### PASSAGE SHOWN
The request also asserts that there
should be no distinction between
computer code for hardware and
computer code for software and that the
databases upon which services rely
(such as research and analysis) are also
articles.
In Former Employees of Mortgage
Guaranty Insurance Corporation (MGIC)
v. United States Secretary of Labor
(Court No. 07–00182), the Department
stated the policy requiring that the firm
employing the subject workers produce
an article domestically; that workers
providing services incidental to the
provision of a services are not engaged
in the production of an article, for the
purposes of the Trade Act; and that the
services provided by a workers’ firm
would not be considered articles,
whether tangible or intangible. The
Department’s determination in the
afore-mentioned case (negative
determination on remand regarding
petitioning workers’ eligibility to apply
for Trade Adjustment Assistance) was
affirmed by the U.S. Court of
International Trade.
The petitioner did not supply facts
not previously considered; nor provide
additional documentation indicating
that there was either (1) a mistake in the
determination of facts not previously
considered or (2) a misinterpretation of
facts or of the law justifying
reconsideration of the initial
determination. Based on these findings,
the Department determines that 29 CFR
90.18(c) has not been met.
Conclusion
After careful review of the application
and investigative findings, I conclude
that there has been no error or
misinterpretation of the law or of the
facts which would justify
reconsideration of the Department of
Labor’s prior decision. Accordingly, the
application is denied.
Signed in Washington, DC, this 4th day of
September, 2014.

### REQUIRED TASKS
[a] From the Labor Department excerpt above, list each point of the policy that the Department stated in the Mortgage Guaranty Insurance Corporation (MGIC) case.
[b] According to the Labor Department excerpt, which court affirmed the Department's determination in the MGIC case?

### DATA EXTRACT

{"compound": "Zr3Ta6B2C", "space_group": "No. 12", "method": "AM05", "theoretical bandgap [eV]": 0.00}
{"compound": "molybdenum tribromide", "space_group": "No. 12", "method": "HSE06 hybrid DFT", "theoretical bandgap [eV]": 3.29}
{"compound": "Sc2AgSn", "space_group": "No. 225", "system": "on the lattice of Y2AgSn", "method": "HSE06 hybrid DFT", "theoretical bandgap [eV]": 0.00}
{"compound": "LuHCl", "space_group": "No. 166", "method": "LDA (VWN)", "theoretical bandgap [eV]": 0.00}
{"compound": "Mg2SiO4", "space_group": "Fd-3m", "system": "+3% uniaxial strain along [111]", "method": "DFT-LDA", "theoretical bandgap [eV]": 4.98, "experiment": "unstrained Mg2SiO4 (forsterite, Pnma): band gap 7.8 eV"}
{"compound": "LaCdSi", "space_group": "No. 194", "method": "r2SCAN meta-GGA", "theoretical bandgap [eV]": 0.00}
{"compound": "NaCd2GaSe3S", "space_group": "No. 8", "method": "r2SCANh", "theoretical bandgap [eV]": 2.24}
{"compound": "BaCaGa", "space_group": "I4mm", "method": "HISS+SOC", "theoretical bandgap [eV]": 0.00}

Simulation summary

| Formula | Space group | Case | observed | Functional | Volume [Å³ per atom] |
|---|---|---|---|---|---|
| HfZrS4 | I-4m2 | - | - | GGA-PBE | 24.1 |
| NiAs-type PtSb | - | -1% equibiaxial strain in (11-20) | unstrained PtSb (P63/mmc): volume 20.10 Å³/atom (diffraction) | PET-OMAD-S (machine-learned potential) | 20.4 |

DFT results

underdense amorphous InGaZnO₄ of density 5.53 g/cm³, O atom (bonded to 3 In; 2.70 Å from the defect) at an O vacancy (charge +2; the missing O was bonded to 2 In and 1 Ga; nearest metals In at 2.5 Å, Ga at 3.0 Å, In at 3.0 Å, Zn at 3.1 Å and In at 3.3 Å) | r2SCAN (remark: not checked against measurements; a learned potential made the glass; without the cell's charged background, about 0.2 eV higher per unit of positive charge; with the core hole its sign may differ) | O 1s binding energy shift without final-state effects, relative to the O average in the defect-free film -0.14 eV | initial-state O 1s core-level shift (CLS) from the same atom's binding energy in the pristine structure 0.12 eV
{"formula": "zinc-blende GaN", "experiment": "GaN (P63mc): volume 11.52 Å³/atom (diffraction)", "xc": "GFN1-xTB (tight binding)", "atomic volume [A^3/atom]": 12.9}
{"formula": "NbTaAlYO8", "sg": "P2, no. 3", "case": "-1% strain applied along the [010] axis", "xc": "PBEsol", "remark": "doubtful", "electron band mass [m_0]": 4.55}
{"formula": "InGaZnO4", "sg": "R3m", "case": "-3% uniaxial strain along [11-20]", "experiment": "unstrained InGaZnO4 (amorphous): electron mass 0.34 m_e", "xc": "PBE+D3(BJ)", "electron band mass [m_0]": 0.20}
{"formula": "Li2C3", "sg": "C2/m, no. 12", "xc": "PBE", "atomic volume [A^3/atom]": 9.6}
{"formula": "Hf2CdP2", "sg": "P4mm", "case": "at 10 GPa", "xc": "PBEsol", "atomic volume [A^3/atom]": 20.8}
{"formula": "Cs2SnPbCl6", "sg": "P4/mmm", "xc": "optB88-vdW", "atomic volume [A^3/atom]": 35.3}
{"formula": "HgSnS2", "sg": "R3m, no. 160", "xc": "r²SCAN+rVV10", "electron band mass [m_0]": 0.24}
{"formula": "Zn3P2", "sg": "Ia-3, no. 206", "case": "(001) in-plane biaxial strain of +3%, no out-of-plane cell relaxation", "xc": "PBE", "E_strain [meV atom⁻¹]": 13.80, "average in-plane stress (σxx + σyy)/2 (tensile > 0) [GPa]": 3.818}
{"formula": "CdSnO2", "sg": "P4mm, no. 99", "case": "keeping the SnZnO2 lattice", "xc": "PBE+D3(BJ)", "remark": "doubtful", "hole conductivity effective mass (directional harmonic mean) [m_0]": 0.911}
{"formula": "HfTiO4", "sg": "P21/m", "case": "+2.4% uniaxial strain along [010]", "xc": "SevenNet-l3i5+D3(BJ) (machine-learned potential)", "atomic volume [A^3/atom]": 10.9}
{"formula": "GaTa2Sc2As", "sg": "F222, no. 22", "case": "(010) in-plane biaxial strain of -1.6%", "xc": "PBE", "longest center-to-vertex distance in the As coordination polyhedron [Å]": 2.763, "out-of-plane strain normal to (010) [%]": 1.163}
{"formula": "Ta5VN3", "sg": "Cm", "xc": "RPBE", "density of states N(E) averaged over approximately EF ± 0.2 eV [states/eV per atom]": 0.409}
{"formula": "ZnCdP2S6", "sg": "C2, no. 5", "case": "(001) in-plane biaxial strain of -2%", "xc": "PET-OMat-S+D3(BJ) (machine-learned potential)", "atomic volume [A^3/atom]": 20.0}
{"formula": "VLi2OF4", "sg": "Cmcm, no. 63", "xc": "PBE+U", "magnetic moment [μ_B/atom]": 0.12}
{"formula": "PbSn4Te5", "sg": "I4/mmm", "xc": "SevenNet-l3i5 (machine-learned potential)", "atomic volume [A^3/atom]": 33.5}
{"formula": "monoclinic InSe", "sg": "C2/m, no. 12", "xc": "PBE+D3(BJ)", "softest optical mode frequency at q = 0 (negative if unstable) [cm^-1]": 51.65}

the reaction CH3OH* → CH2OH* + H* on Mo(110) precovered with 1.7 PhEt per nm² (1.75 nm² cell, PhEt: ethylbenzene) was studied in rev-vdW-DF2 (remark: not checked against measurements; the search may have missed a lower arrangement of the layer), where its reaction energy (each species adsorbed separately) equals -0.64 eV.
acac ligand transfer from adsorbed Ru(acac)2 to the Ru(10-11) surface leaving adsorbed Ru(acac) (acac: acetylacetonate) was studied in r²SCAN+rVV10//rev-vdW-DF2 (remark: this method puts whole depositions too far uphill; close to its periodic image, so may depend on the cell's size), where its reaction energy (each species adsorbed separately) equals -0.68 eV.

Calculated properties

With r2SCAN+rVV10, we obtain for Cs2RbNpCl6 [P21/c] a magnetic moment of 0.40 μB/atom.
Calculations on Tl3La2PuS6 [C2/m] with r2SCAN+rVV10 yield a magnetic moment of 0.00 μB/atom.
Calculations on Rb₃VCl₆ (rubidium vanadium chloride) [#15] with r2SCAN+U+rVV10 yield a magnetic moment of 0.20 μB/atom.
Calculations on Mn₂WGa intermetallic [#225] with r2SCAN yield a magnetic moment of 1.32 μB/atom.
With r2SCAN+U, we obtain for LuFeTeO₆ [#163] a magnetic moment of 0.00 μB/atom.
Calculations on Sr7CaMn4Fe4O24 [R3m] with r2SCAN+U yield a magnetic moment of 0.56 μB/atom.
Calculations on Y₅Ga₂Al intermetallic [#140] with r2SCAN yield a magnetic moment of 0.11 μB/atom.
With r2SCAN+U, we obtain for PbV(PO₄)₂ [#12] a magnetic moment of 0.00 μB/atom.
With r2SCAN, we obtain for RaCoAm₂S₅ (radium cobalt americium sulfide) [#140] a magnetic moment of 1.00 μB/atom.
With r2SCAN, we obtain for Fr₄AmO₅ (francium americium oxide) [#5] a magnetic moment of 0.00 μB/atom.
With r2SCAN, we obtain for Fe₂Rh₃Pt₃ intermetallic [#47] a magnetic moment of 1.09 μB/atom.
Calculations on La₂YCo₂B₂N₃ [#139] with r2SCAN yield a magnetic moment of 0.00 μB/atom.
With r2SCAN+U, we obtain for MgCrSi₂O₆ [#61] a magnetic moment of 0.00 μB/atom.
Calculations on Co₃Ge (cobalt germanide) [#63] with r2SCAN yield a magnetic moment of 1.05 μB/atom.
Calculations on Ba₈SnGe₂ (barium tin germanide) [#12] with r2SCAN yield a magnetic moment of 0.00 μB/atom.
Calculations on NaSeBr4 [P-1] with r2SCAN+rVV10 yield a magnetic moment of 0.00 μB/atom.
Calculations on MgZrTi₂N (magnesium zirconium titanium nitride) [#123] with r2SCAN yield a magnetic moment of 0.00 μB/atom.
Calculations on Na₃Sc₂TiTe₆ (sodium scandium titanium telluride) [#12] with r2SCAN+rVV10 yield a magnetic moment of 0.00 μB/atom.
With r2SCAN, we obtain for Gd4Zn3Si5 [Pmm2] a magnetic moment of 0.00 μB/atom.
Calculations on RbCr₅S₈ (rubidium chromium sulfide) [#12] with r2SCAN yield a magnetic moment of 0.00 μB/atom.
Calculations on V₃Cr₄Mn intermetallic [#123] with r2SCAN yield a magnetic moment of 0.16 μB/atom.
With r2SCAN+U+rVV10, we obtain for Fr₂LiCrCl₆ (francium lithium chromium chloride) [#164] a magnetic moment of 0.00 μB/atom.
Calculations on BaGa2UI8 [P2/m] with r2SCAN+U yield a magnetic moment of 0.00 μB/atom.
Calculations on Cr₅S₄ (chromium sulfide) [#87] with r2SCAN yield a magnetic moment of 0.00 μB/atom.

| formula | space group | measured | theory | remark | result |
|---|---|---|---|---|---|
| KSrTbWO6 | F-43m | - | HSE | 4f levels left out | calculated least direct gap 3.99 eV; calculated band gap with spin-orbit coupling 3.85 eV |
| M-GdTaO4 | - | - | HSE | - | calculated least direct gap 5.90 eV |
| orthorhombic Y2MnS4 | Cmc2_1, orthorhombic | - | HSE | - | calculated least direct gap 2.18 eV |
| ErTa7O19 | P-6c2 | - | HSE | 4f levels left out | calculated least direct gap 4.85 eV |
| cubic Dy2CdTe4 | Fd-3m, cubic | - | HSE | 4f levels left out | calculated least direct gap 0.62 eV |
| tetragonal CuInGeS4 | I-4, tetragonal | - | HSE | - | calculated least direct gap 1.95 eV; calculated band gap with spin-orbit coupling 1.94 eV |
| monoclinic Cd3TeSe2 | Cc, monoclinic | - | HSE | - | calculated least direct gap 1.45 eV; calculated band gap with spin-orbit coupling 1.26 eV |
| Pb3GeO5 | P21 | - | HSE | - | calculated least direct gap 3.31 eV |
| xilingolite (Pb3Bi2S6) | - | - | HSE | - | calculated least direct gap 1.01 eV; calculated band gap with spin-orbit coupling 0.47 eV |
| orthorhombic Ag2GeS3 | Cmc2_1, orthorhombic | smallest direct gap = 2.13 eV (powder, UV-vis diffuse reflectance) | HSE | - | calculated least direct gap 1.82 eV |
| rhombohedral MgSb2Te4 | R-3m, rhombohedral | - | HSE | - | calculated least direct gap 0.77 eV |
| β-PtO2 | Pnnm | - | HSE | - | calculated least direct gap 2.19 eV |
| Li5GaGe2O8 | P21 | - | HSE | - | calculated least direct gap 5.04 eV |
| monoclinic La2FeO5 | P2_1/c, monoclinic | - | HSE | - | calculated least direct gap 2.10 eV; density 5.64 g/cm³; energy above competing phases 73 meV/atom |
| monoclinic Cs3GeTe3 | C2/c, monoclinic | - | HSE | - | calculated least direct gap 1.93 eV |
| tetragonal TiSn2O6 | P4_2/mnm, tetragonal | - | HSE | - | calculated least direct gap 3.56 eV; calculated band gap with spin-orbit coupling 3.56 eV |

- Zr3TiS4Se4, sheet: BLYP (remark: doubtful: it includes the strain energy of another functional's geometry) mixing energy relative to isostructural TiSSe and ZrSSe sheets 9.887 meV per atom
- S₄Se₄Ti₃Zr, nanosheet: HSE03 (remark: doubtful: it includes the strain energy of another functional's geometry) mixing energy relative to isostructural TiSSe and ZrSSe sheets 19.14 meV per atom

{"formula": "AgBiP₂Se₆", "sg": "R3̄, No. 148", "case": "lattice parameters and atomic positions from r2SCAN+rVV10", "xc": "B3LYP", "remark": "it relaxed far from the starting structure", "calculated energy gap [eV]": 2.39, "experimental value": "band gap = 1.4 eV (powder, 295 K, diffuse reflectance)"}
{"formula": "marcasite-type RuSb₂", "sg": "Pnnm, No. 58", "case": "r2SCAN-optimized structure", "xc": "HSE06 with spin-orbit coupling", "calculated energy gap [eV]": 0.52, "experimental value": "band gap = 0.29 eV (marcasite, single crystal, electrical resistivity)"}
{"formula": "skutterudite RhSb₃", "xc": "rVV10", "calculated energy gap [eV]": 0.00}
{"formula": "Na₂ZnGe₂S₆", "sg": "Cc, No. 9", "case": "r2SCAN-optimized structure", "xc": "HSE06 hybrid DFT", "calculated energy gap [eV]": 3.50, "experimental value": "band gap = 3.25 eV"}
{"formula": "MgNb₂O₆", "sg": "Pbcn, No. 60", "xc": "r2SCAN+rVV10", "calculated energy gap [eV]": 4.11, "experimental value": "optical gap = 4.2 eV (single crystal, 15 K, optical absorption edge)"}
{"formula": "SrB6", "sg": "Pm-3m", "case": "on the r2SCAN structure", "xc": "mTASK", "calculated energy gap [eV]": 0.33, "experimental value": "band gap = 1.0 eV (cubic hexaboride (CaB6 type), 20 K, ARPES)"}
{"formula": "Cs₂AgF₄", "sg": "Cmce, No. 64", "case": "r2SCAN-optimized structure", "xc": "r2SCAN with its own U and V", "calculated energy gap [eV]": 2.91, "experimental value": "Cs2AgF4 (phase not stated): optical gap = 2.2 eV (optical absorption)"}
{"formula": "Pb5S2I6", "sg": "C2/m", "case": "on the r2SCAN+rVV10 structure", "xc": "r2SCAN0", "calculated energy gap [eV]": 3.34, "experimental value": "band gap = 1.73 eV (diffuse reflectance)"}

Ba$_{2}$FeO$_{6}$Re (P6$_{3}$mc), transition: Curie by PBE linear response, Monte Carlo → Curie temperature by linear response 591 K [lab value: BaFe0.5Re0.5O3 (alloy): Curie temperature 316 K]
Fe$_{4}$HfSc (F$\bar{4}$3m), transition: Curie by PBE linear response, Monte Carlo → Curie temperature by linear response 849 K
CrSbS$_{3}$ (chromium antimony trisulfide) (Pnma), transition: Curie by PBE linear response, Monte Carlo → Curie temperature by linear response 69 K
MnNiS$_{2}$ (P$\bar{3}$m1), transition: Curie by r2SCAN linear response, Monte Carlo → Curie temperature by linear response 594 K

Computed values

- TmY7Ac8O24 (P1, #1): r²SCAN, of the electrons alone, at long wavelengths birefringence Δn 0.035, optical refractive index 2.027
- Zn(OH)2·H2O (P31c, #159): r²SCAN, of the electrons alone, at long wavelengths birefringence Δn 0.037, optical refractive index 1.476
- mercurous tungstate (Hg2WO4) (C2/c, #15): r²SCANh, of the electrons alone, at long wavelengths birefringence Δn 0.463, optical refractive index 2.300
- antimony sulfide (Sb2S3) (R-3m, #166): r²SCAN, of the electrons alone, at long wavelengths birefringence Δn 1.257, optical refractive index 3.978; vs lab value: Sb2S3 (amorphous): refractive index 3.148 (at 633 nm, ellipsometry); Sb2S3 (stibnite, Pnma): size of the birefringence 0.61 (single crystal, at 610 nm, difference of two measured principal indices)
- GaSi4As (P212121): r²SCANh, of the electrons alone, at long wavelengths birefringence Δn 0.059, optical refractive index 3.300
- BiGaO3 (Pmc21, #26): r²SCAN, of the electrons alone, at long wavelengths birefringence Δn 0.194, optical refractive index 2.270
- RbBa2SiO4F (I4/mcm, #140): r²SCAN, of the electrons alone, at long wavelengths birefringence Δn 0.026, optical refractive index 1.738
- CuBe2BS4 (I-42m, #121): r²SCAN, of the electrons alone, at long wavelengths birefringence Δn 0.045, optical refractive index 2.488
- Li2TiMoO6 (R3, #146): r²SCANh, of the electrons alone, at long wavelengths birefringence Δn 0.124, optical refractive index 2.230
- Cu2MgTiO4 (P2/m): r²SCAN+U, of the electrons alone, at long wavelengths birefringence Δn 0.168, optical refractive index 2.420
- Li5Ag3Ti4O12 (C2/m, #12): HSE06, of the electrons alone, at long wavelengths birefringence Δn 0.213, optical refractive index 2.229
- Ga2AlV3O12 (C2/m, #12): r²SCAN+U, of the electrons alone, at long wavelengths birefringence Δn 0.317, optical refractive index 2.222
- LaAlTiSnO6 (R3, #146): r²SCANh, of the electrons alone, at long wavelengths birefringence Δn 0.023, optical refractive index 2.315
- Ba2LaAgTi4O12 (I4/mmm): HSE06, of the electrons alone, at long wavelengths birefringence Δn 0.029, optical refractive index 2.358
- TiGeO4 (Pmmm, #47): r²SCAN, of the electrons alone, at long wavelengths birefringence Δn 0.226, optical refractive index 2.340
- MnSi3P5 (P1, #1): r²SCAN, of the electrons alone, at long wavelengths birefringence Δn 0.515, optical refractive index 4.225
- YRuO4 (P21/c, #14): HSE06, on the structure from r²SCAN, of the electrons alone, at long wavelengths birefringence Δn 0.291, optical refractive index 2.665
- Mg3WN4 (Pmn21): r²SCAN, of the electrons alone, at long wavelengths birefringence Δn 0.078, optical refractive index 2.137
- LiBiS2 (R-3m, #166): r²SCAN, of the electrons alone, at long wavelengths birefringence Δn 0.568, optical refractive index 2.943
- CaMg5Ta2O2N6 (Pm): r²SCAN, of the electrons alone, at long wavelengths birefringence Δn 0.194, optical refractive index 2.593
- AcScO3 (R-3c, #167): r²SCANh, of the electrons alone, at long wavelengths birefringence Δn 0.049, optical refractive index 2.083
- BaHg3Ti4O12 (Im-3, #204): r²SCANh, of the electrons alone, at long wavelengths birefringence Δn 0.000, optical refractive index 2.587
- ordered In0.5Al0.5Sb (Pna21, #33): r²SCAN, of the electrons alone, at long wavelengths birefringence Δn 0.077, optical refractive index 3.393
- Mg2Ti3O8 (P-1): PBE0, of the electrons alone, at long wavelengths birefringence Δn 0.356, optical refractive index 2.046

### ANSWERS TO THE PROBLEMS
[a]
- The firm employing the subject workers must produce an article domestically.
- Workers providing services incidental to the provision of a service are not engaged in the production of an article for the purposes of the Trade Act.
- The services provided by a workers' firm would not be considered articles, whether tangible or intangible.

[b] The U.S. Court of International Trade.